The reported hacking into the data of a large SIM card manufacturer by US and British intelligence agencies poses a national security threat as majority of phones in India may have SIMs of that company, a Rajya Sabha member said.
Raising the issue during Zero Hour, K C Tyagi (JD-U) said American and British spy agencies have hacked into the data base of Dutch company Gemalto, one of the largest SIM card manufacturers.
Gemalto’s SIM cards are widely used in India including by bureaucrats and the defence establishment, he said, adding that the government’s decision to link Aadhaar data base with SIM cards could potentially compromise strategic information.
He said the issue poses a major national security threat.
Raising another issue, M P Achuthan (CPI) said demanded setting up a Rs 1,000 crore fund for rehabilitation of workers returning from the Middle East.

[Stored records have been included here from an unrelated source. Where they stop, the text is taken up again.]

DFT results

Formula & Symmetry & System & experiment & Theory & Remark & Result \\
\hline
AlGa$_{3}$P$_{4}$ & Cm & +1% biaxial strain in the (010) plane & - & HSE06@PBE & - & theoretical lowest direct bandgap 2.522 eV \\
CuPt-ordered GaInSb$_{2}$ & - & - & - & DFT (r2SCAN) & without LO-TO splitting & highest phonon wavenumber at q = 0 (without LO–TO splitting) 207 cm⁻¹ \\
CN$_{5}$Nb$_{3}$Ru$_{3}$ & P4mm & - & - & PET-OMat-S (machine-learned potential) & - & E$_{form}$ -0.16 eV per atom \\
Cd$_{2}$SeTe & P-6m2 & at 6 GPa & - & DFT (PBE) & - & mean atomic volume 24.0 Å³ per atom \\
Mo & - & - & shear modulus 126 GPa (polycrystal, 293 K), Young's modulus 330 GPa (bcc, 293 K), C11 463 GPa (single crystal, 293 K), C12 179 GPa (single crystal), C44 109 GPa (bcc, single crystal) & EAM (force field) & - & G$_{VRH}$ 123.7 GPa; aggregate Young's modulus Y (VRH) 320.4 GPa; second-order elastic constant C$_{11}$ 449.4 GPa; second-order elastic constant C$_{12}$ 167.1 GPa; second-order elastic constant C$_{44}$ 113.2 GPa \\
AgAsIIn & R3m & - & - & SevenNet-l3i5 (machine-learned potential) & - & K$_{0}$ 32 GPa \\
NTi & - & - & - & DFT-LDA & without LO-TO splitting & highest phonon wavenumber at q = 0 (without LO–TO splitting) 554 cm⁻¹ \\
InAlSe3 & Cm & - & - & DFT (r2SCAN) & - & E$_{form}$ -0.78 eV per atom \\
tetragonal perovskite O$_{3}$PbTi & - & - & formation enthalpy -1195 kJ/mol (298 K) & DFT (PBE) & - & E$_{form}$ -2.34 eV per atom \\
Pb$_{6}$S$_{5}$Se & C2/m & - & - & DFT (r2SCAN) & - & length of lattice vector a 18.52 angstrom; lattice constant b 4.249 angstrom; unit-cell parameter c 8.500 angstrom; mass density 7.561 g/cm^3; average nearest-neighbor distance 2.976 angstrom; angle between the a and c axes of the conventional cell 103.3 ° \\
MnAs2PO9 & C2/c & - & - & DFT (r2SCAN) & - & net magnetic moment μ 0.00 Bohr magnetons per atom \\
B2 CoAl & Pm-3m & on the lattice of CoFe & unstrained CoAl (CsCl type, Pm-3m): bulk modulus 162 GPa & EAM (force field) & - & K$_{0}$ 266 GPa \\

He said while the popular perception of NRIs is of wealthy Indian living abroad, majority of those residing in the Middle Eastern countries were low-income labourers who are forced to return to their homeland because of localisation policy of the Gulf nations.
But there was no rehabilitation programme for them, either of the Centre or of state governments, Achuthan said.

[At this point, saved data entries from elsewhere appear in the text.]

Q: What does DFT (LDA) give for Mg_{Nb} in cubic NbO (niobium monoxide) (Pm-3m, #221) (site fraction 1/12)?
A: The density of states within about 0.4 eV of the Fermi energy is 0.395 states/eV per atom.

Task: estimate the HISS result for Cd substituting for Sn (site 1 of 3) in Ba2Pt3AgSn4 (P-4m2) (1 in 16).
Answer: density of states within about 0.4 eV of the Fermi energy 0.406 states/eV per atom

Task: estimate the DFT-HSE06 result for trigonal SnTe2 (tin ditelluride) (P-3m1, #164) (remark: doubtful).
Answer: density of states within about 0.4 eV of the Fermi energy 0.511 states/eV per atom

Task: estimate the HSEsol result for Ag substituting for In in Pd4In3 (R-3) (1 in 12).
Answer: density of states within about 0.4 eV of the Fermi energy 0.308 states/eV per atom

Task: estimate the DFT-r2SCAN result for U3Fe2PtGa3 (P3) (remark: doubtful).
Answer: density of states within about 0.4 eV of the Fermi energy 1.105 states/eV per atom, electron spin polarization in an energy window around E_F 46.92 % and highest spin moment of any atom 2.091 μ_B

Task: estimate the TM result for monoclinic LaScPd10Ge4 (C2/m, #12).
Answer: density of states within about 0.4 eV of the Fermi energy 0.469 states/eV per atom

Task: estimate the DFT (LDA) result for Sc4AgZn2In (R-3m).
Answer: density of states within about 0.4 eV of the Fermi energy 0.922 states/eV per atom

Q: What does r2SCAN+SOC give for Cr_{Nb} in Nb2AlC MAX phase (P6_3/mmc, #194) (site fraction 1/16)?
A: The density of states within about 0.4 eV of the Fermi energy is 0.388 states/eV per atom.

Task: estimate the DFT-PBEsol result for N_{i}[0] in cubic MgHfPtZn (F-43m, #216) (supercell size: 32 atoms).
Answer: density of states within about 0.4 eV of the Fermi energy 0.354 states/eV per atom

Q: What does HSE06+D3(BJ) give for trigonal ordered PdSe1.75S0.25 (P3m1, #156)?
A: The density of states within about 0.4 eV of the Fermi energy is 0.284 states/eV per atom.

Q: What does r2SCAN-L give for tetragonal TiCoAl5 (P4/mmm, #123)?
A: The density of states within about 0.4 eV of the Fermi energy is 0.408 states/eV per atom.

Q: What does DFT-r2SCAN give for Sn_{In} (site 1 of 4) in tetragonal ordered MgIn4.5Ga0.5 (P4/mmm, #123) (Sn doping level: 5.56%)?
A: The density of states within about 0.4 eV of the Fermi energy is 0.406 states/eV per atom.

In Kerala, 40,000 applications were received for receiving government support but only 200 could get subsidy, he claimed and demanded that Rs 1,000 crore be allocated for rehabilitation of the workers returning to the country.
He also demanded that Air India should reduce its exorbitant fares particularly during holiday season to make air travel affordable.
Dilip Kumar Tirkey (BJD) raised the issue of non- availability of avenues for higher education to tribals and demanded opening of branch of Central Tribal University in Odisha. He also sought upgradation of Ashram Schools for tribals till the graduation level.
A V Singh Deo (BJD) wanted higher penalties and strict action against those exploiting poor labourers from states like Odisha and holding them as bonded labour.
The existing legal framework is not enough and strict legal mechanism is needed to take action against middle men, he said.